#### What the exercise asks
Produce the same data once more, line for line.

Stored data
····················

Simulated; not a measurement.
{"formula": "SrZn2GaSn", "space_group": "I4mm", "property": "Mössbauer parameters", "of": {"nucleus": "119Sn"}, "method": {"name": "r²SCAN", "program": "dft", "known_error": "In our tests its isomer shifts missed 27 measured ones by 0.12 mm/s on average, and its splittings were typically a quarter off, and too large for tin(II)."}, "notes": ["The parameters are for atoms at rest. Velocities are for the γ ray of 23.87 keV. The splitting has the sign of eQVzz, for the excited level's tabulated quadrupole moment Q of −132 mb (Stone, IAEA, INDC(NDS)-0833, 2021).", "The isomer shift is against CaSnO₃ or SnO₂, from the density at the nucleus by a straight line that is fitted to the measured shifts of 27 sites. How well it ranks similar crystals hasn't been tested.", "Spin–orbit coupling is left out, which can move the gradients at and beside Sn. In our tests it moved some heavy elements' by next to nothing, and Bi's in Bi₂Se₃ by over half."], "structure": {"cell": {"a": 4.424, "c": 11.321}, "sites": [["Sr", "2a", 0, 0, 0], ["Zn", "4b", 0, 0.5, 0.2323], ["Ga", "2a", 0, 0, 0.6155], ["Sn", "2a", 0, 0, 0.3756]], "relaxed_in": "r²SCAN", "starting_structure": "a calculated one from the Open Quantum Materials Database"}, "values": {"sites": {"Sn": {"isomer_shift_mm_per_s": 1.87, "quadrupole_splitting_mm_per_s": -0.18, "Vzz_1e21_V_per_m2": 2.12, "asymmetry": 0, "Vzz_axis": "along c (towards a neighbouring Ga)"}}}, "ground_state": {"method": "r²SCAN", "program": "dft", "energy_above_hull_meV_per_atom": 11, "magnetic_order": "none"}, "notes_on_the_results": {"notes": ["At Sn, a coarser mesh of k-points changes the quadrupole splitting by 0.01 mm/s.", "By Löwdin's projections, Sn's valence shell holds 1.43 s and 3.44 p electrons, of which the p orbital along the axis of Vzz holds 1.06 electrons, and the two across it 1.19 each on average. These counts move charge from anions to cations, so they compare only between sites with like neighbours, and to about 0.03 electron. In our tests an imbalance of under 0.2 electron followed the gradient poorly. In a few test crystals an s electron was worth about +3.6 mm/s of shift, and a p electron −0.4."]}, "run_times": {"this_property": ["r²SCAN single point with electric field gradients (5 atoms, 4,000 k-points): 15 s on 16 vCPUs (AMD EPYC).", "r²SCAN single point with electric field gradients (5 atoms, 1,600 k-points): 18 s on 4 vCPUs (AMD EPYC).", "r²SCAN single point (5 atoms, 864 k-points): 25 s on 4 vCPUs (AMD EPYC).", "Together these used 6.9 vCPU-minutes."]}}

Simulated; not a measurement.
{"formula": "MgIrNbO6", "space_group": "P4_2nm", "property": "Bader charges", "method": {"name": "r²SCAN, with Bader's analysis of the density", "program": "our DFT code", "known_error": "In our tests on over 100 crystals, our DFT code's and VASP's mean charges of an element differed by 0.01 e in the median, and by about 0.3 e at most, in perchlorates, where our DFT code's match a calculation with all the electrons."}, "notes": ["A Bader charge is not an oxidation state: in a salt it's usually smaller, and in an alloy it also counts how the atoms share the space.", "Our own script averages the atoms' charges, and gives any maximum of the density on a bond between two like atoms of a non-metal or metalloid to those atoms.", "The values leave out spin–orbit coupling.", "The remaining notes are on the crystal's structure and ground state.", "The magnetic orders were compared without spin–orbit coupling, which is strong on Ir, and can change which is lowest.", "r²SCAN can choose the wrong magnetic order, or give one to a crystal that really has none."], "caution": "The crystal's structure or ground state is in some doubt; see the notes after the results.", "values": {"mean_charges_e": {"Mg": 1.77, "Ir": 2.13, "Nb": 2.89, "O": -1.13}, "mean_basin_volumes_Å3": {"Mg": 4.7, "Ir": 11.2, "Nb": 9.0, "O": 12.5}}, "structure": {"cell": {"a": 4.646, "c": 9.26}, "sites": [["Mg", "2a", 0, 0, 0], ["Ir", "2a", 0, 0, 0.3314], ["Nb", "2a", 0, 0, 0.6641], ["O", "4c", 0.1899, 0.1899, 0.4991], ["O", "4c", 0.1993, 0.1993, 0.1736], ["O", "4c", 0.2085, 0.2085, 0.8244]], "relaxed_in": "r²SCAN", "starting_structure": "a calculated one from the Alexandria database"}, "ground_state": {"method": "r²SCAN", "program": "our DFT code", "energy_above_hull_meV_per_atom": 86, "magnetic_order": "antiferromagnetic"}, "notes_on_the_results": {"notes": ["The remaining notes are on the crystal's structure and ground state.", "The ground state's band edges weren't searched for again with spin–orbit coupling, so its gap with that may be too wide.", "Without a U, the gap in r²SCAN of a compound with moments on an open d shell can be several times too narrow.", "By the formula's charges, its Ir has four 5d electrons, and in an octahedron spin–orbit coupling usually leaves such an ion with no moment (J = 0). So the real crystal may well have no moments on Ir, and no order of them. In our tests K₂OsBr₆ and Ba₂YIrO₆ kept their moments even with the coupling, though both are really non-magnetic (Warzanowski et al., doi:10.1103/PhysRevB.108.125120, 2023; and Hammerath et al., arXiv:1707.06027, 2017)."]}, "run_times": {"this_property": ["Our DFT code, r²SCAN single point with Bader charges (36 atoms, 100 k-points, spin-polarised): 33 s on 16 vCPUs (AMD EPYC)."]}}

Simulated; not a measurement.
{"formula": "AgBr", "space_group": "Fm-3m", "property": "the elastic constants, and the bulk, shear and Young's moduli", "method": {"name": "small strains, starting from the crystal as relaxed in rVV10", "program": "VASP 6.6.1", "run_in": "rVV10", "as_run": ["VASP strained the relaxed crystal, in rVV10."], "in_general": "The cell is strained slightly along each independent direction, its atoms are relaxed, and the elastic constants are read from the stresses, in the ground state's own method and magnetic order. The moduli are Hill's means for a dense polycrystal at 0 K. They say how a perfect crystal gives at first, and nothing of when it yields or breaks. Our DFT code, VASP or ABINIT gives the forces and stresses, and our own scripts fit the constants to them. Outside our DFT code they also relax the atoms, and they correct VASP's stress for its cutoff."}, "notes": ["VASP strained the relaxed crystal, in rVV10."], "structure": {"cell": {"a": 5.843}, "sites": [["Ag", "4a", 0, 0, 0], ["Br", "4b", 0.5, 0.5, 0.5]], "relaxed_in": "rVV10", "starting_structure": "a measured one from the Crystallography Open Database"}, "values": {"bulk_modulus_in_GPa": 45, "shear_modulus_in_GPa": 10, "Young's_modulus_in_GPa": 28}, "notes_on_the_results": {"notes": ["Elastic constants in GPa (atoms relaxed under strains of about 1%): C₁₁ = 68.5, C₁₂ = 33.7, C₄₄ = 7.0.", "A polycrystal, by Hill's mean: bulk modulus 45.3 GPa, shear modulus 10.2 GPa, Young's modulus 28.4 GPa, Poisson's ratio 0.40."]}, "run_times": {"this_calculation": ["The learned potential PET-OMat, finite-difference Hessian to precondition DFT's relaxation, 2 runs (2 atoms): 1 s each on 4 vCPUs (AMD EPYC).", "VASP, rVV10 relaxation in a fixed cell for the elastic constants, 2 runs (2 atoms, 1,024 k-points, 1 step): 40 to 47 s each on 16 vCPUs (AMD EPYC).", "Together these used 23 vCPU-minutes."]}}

····················

#### Solution
Simulated; not a measurement.
{"formula": "SrZn2GaSn", "space_group": "I4mm", "property": "Mössbauer parameters", "of": {"nucleus": "119Sn"}, "method": {"name": "r²SCAN", "program": "dft", "known_error": "In our tests its isomer shifts missed 27 measured ones by 0.12 mm/s on average, and its splittings were typically a quarter off, and too large for tin(II)."}, "notes": ["The parameters are for atoms at rest. Velocities are for the γ ray of 23.87 keV. The splitting has the sign of eQVzz, for the excited level's tabulated quadrupole moment Q of −132 mb (Stone, IAEA, INDC(NDS)-0833, 2021).", "The isomer shift is against CaSnO₃ or SnO₂, from the density at the nucleus by a straight line that is fitted to the measured shifts of 27 sites. How well it ranks similar crystals hasn't been tested.", "Spin–orbit coupling is left out, which can move the gradients at and beside Sn. In our tests it moved some heavy elements' by next to nothing, and Bi's in Bi₂Se₃ by over half."], "structure": {"cell": {"a": 4.424, "c": 11.321}, "sites": [["Sr", "2a", 0, 0, 0], ["Zn", "4b", 0, 0.5, 0.2323], ["Ga", "2a", 0, 0, 0.6155], ["Sn", "2a", 0, 0, 0.3756]], "relaxed_in": "r²SCAN", "starting_structure": "a calculated one from the Open Quantum Materials Database"}, "values": {"sites": {"Sn": {"isomer_shift_mm_per_s": 1.87, "quadrupole_splitting_mm_per_s": -0.18, "Vzz_1e21_V_per_m2": 2.12, "asymmetry": 0, "Vzz_axis": "along c (towards a neighbouring Ga)"}}}, "ground_state": {"method": "r²SCAN", "program": "dft", "energy_above_hull_meV_per_atom": 11, "magnetic_order": "none"}, "notes_on_the_results": {"notes": ["At Sn, a coarser mesh of k-points changes the quadrupole splitting by 0.01 mm/s.", "By Löwdin's projections, Sn's valence shell holds 1.43 s and 3.44 p electrons, of which the p orbital along the axis of Vzz holds 1.06 electrons, and the two across it 1.19 each on average. These counts move charge from anions to cations, so they compare only between sites with like neighbours, and to about 0.03 electron. In our tests an imbalance of under 0.2 electron followed the gradient poorly. In a few test crystals an s electron was worth about +3.6 mm/s of shift, and a p electron −0.4."]}, "run_times": {"this_property": ["r²SCAN single point with electric field gradients (5 atoms, 4,000 k-points): 15 s on 16 vCPUs (AMD EPYC).", "r²SCAN single point with electric field gradients (5 atoms, 1,600 k-points): 18 s on 4 vCPUs (AMD EPYC).", "r²SCAN single point (5 atoms, 864 k-points): 25 s on 4 vCPUs (AMD EPYC).", "Together these used 6.9 vCPU-minutes."]}}

Simulated; not a measurement.
{"formula": "MgIrNbO6", "space_group": "P4_2nm", "property": "Bader charges", "method": {"name": "r²SCAN, with Bader's analysis of the density", "program": "our DFT code", "known_error": "In our tests on over 100 crystals, our DFT code's and VASP's mean charges of an element differed by 0.01 e in the median, and by about 0.3 e at most, in perchlorates, where our DFT code's match a calculation with all the electrons."}, "notes": ["A Bader charge is not an oxidation state: in a salt it's usually smaller, and in an alloy it also counts how the atoms share the space.", "Our own script averages the atoms' charges, and gives any maximum of the density on a bond between two like atoms of a non-metal or metalloid to those atoms.", "The values leave out spin–orbit coupling.", "The remaining notes are on the crystal's structure and ground state.", "The magnetic orders were compared without spin–orbit coupling, which is strong on Ir, and can change which is lowest.", "r²SCAN can choose the wrong magnetic order, or give one to a crystal that really has none."], "caution": "The crystal's structure or ground state is in some doubt; see the notes after the results.", "values": {"mean_charges_e": {"Mg": 1.77, "Ir": 2.13, "Nb": 2.89, "O": -1.13}, "mean_basin_volumes_Å3": {"Mg": 4.7, "Ir": 11.2, "Nb": 9.0, "O": 12.5}}, "structure": {"cell": {"a": 4.646, "c": 9.26}, "sites": [["Mg", "2a", 0, 0, 0], ["Ir", "2a", 0, 0, 0.3314], ["Nb", "2a", 0, 0, 0.6641], ["O", "4c", 0.1899, 0.1899, 0.4991], ["O", "4c", 0.1993, 0.1993, 0.1736], ["O", "4c", 0.2085, 0.2085, 0.8244]], "relaxed_in": "r²SCAN", "starting_structure": "a calculated one from the Alexandria database"}, "ground_state": {"method": "r²SCAN", "program": "our DFT code", "energy_above_hull_meV_per_atom": 86, "magnetic_order": "antiferromagnetic"}, "notes_on_the_results": {"notes": ["The remaining notes are on the crystal's structure and ground state.", "The ground state's band edges weren't searched for again with spin–orbit coupling, so its gap with that may be too wide.", "Without a U, the gap in r²SCAN of a compound with moments on an open d shell can be several times too narrow.", "By the formula's charges, its Ir has four 5d electrons, and in an octahedron spin–orbit coupling usually leaves such an ion with no moment (J = 0). So the real crystal may well have no moments on Ir, and no order of them. In our tests K₂OsBr₆ and Ba₂YIrO₆ kept their moments even with the coupling, though both are really non-magnetic (Warzanowski et al., doi:10.1103/PhysRevB.108.125120, 2023; and Hammerath et al., arXiv:1707.06027, 2017)."]}, "run_times": {"this_property": ["Our DFT code, r²SCAN single point with Bader charges (36 atoms, 100 k-points, spin-polarised): 33 s on 16 vCPUs (AMD EPYC)."]}}

Simulated; not a measurement.
{"formula": "AgBr", "space_group": "Fm-3m", "property": "the elastic constants, and the bulk, shear and Young's moduli", "method": {"name": "small strains, starting from the crystal as relaxed in rVV10", "program": "VASP 6.6.1", "run_in": "rVV10", "as_run": ["VASP strained the relaxed crystal, in rVV10."], "in_general": "The cell is strained slightly along each independent direction, its atoms are relaxed, and the elastic constants are read from the stresses, in the ground state's own method and magnetic order. The moduli are Hill's means for a dense polycrystal at 0 K. They say how a perfect crystal gives at first, and nothing of when it yields or breaks. Our DFT code, VASP or ABINIT gives the forces and stresses, and our own scripts fit the constants to them. Outside our DFT code they also relax the atoms, and they correct VASP's stress for its cutoff."}, "notes": ["VASP strained the relaxed crystal, in rVV10."], "structure": {"cell": {"a": 5.843}, "sites": [["Ag", "4a", 0, 0, 0], ["Br", "4b", 0.5, 0.5, 0.5]], "relaxed_in": "rVV10", "starting_structure": "a measured one from the Crystallography Open Database"}, "values": {"bulk_modulus_in_GPa": 45, "shear_modulus_in_GPa": 10, "Young's_modulus_in_GPa": 28}, "notes_on_the_results": {"notes": ["Elastic constants in GPa (atoms relaxed under strains of about 1%): C₁₁ = 68.5, C₁₂ = 33.7, C₄₄ = 7.0.", "A polycrystal, by Hill's mean: bulk modulus 45.3 GPa, shear modulus 10.2 GPa, Young's modulus 28.4 GPa, Poisson's ratio 0.40."]}, "run_times": {"this_calculation": ["The learned potential PET-OMat, finite-difference Hessian to precondition DFT's relaxation, 2 runs (2 atoms): 1 s each on 4 vCPUs (AMD EPYC).", "VASP, rVV10 relaxation in a fixed cell for the elastic constants, 2 runs (2 atoms, 1,024 k-points, 1 step): 40 to 47 s each on 16 vCPUs (AMD EPYC).", "Together these used 23 vCPU-minutes."]}}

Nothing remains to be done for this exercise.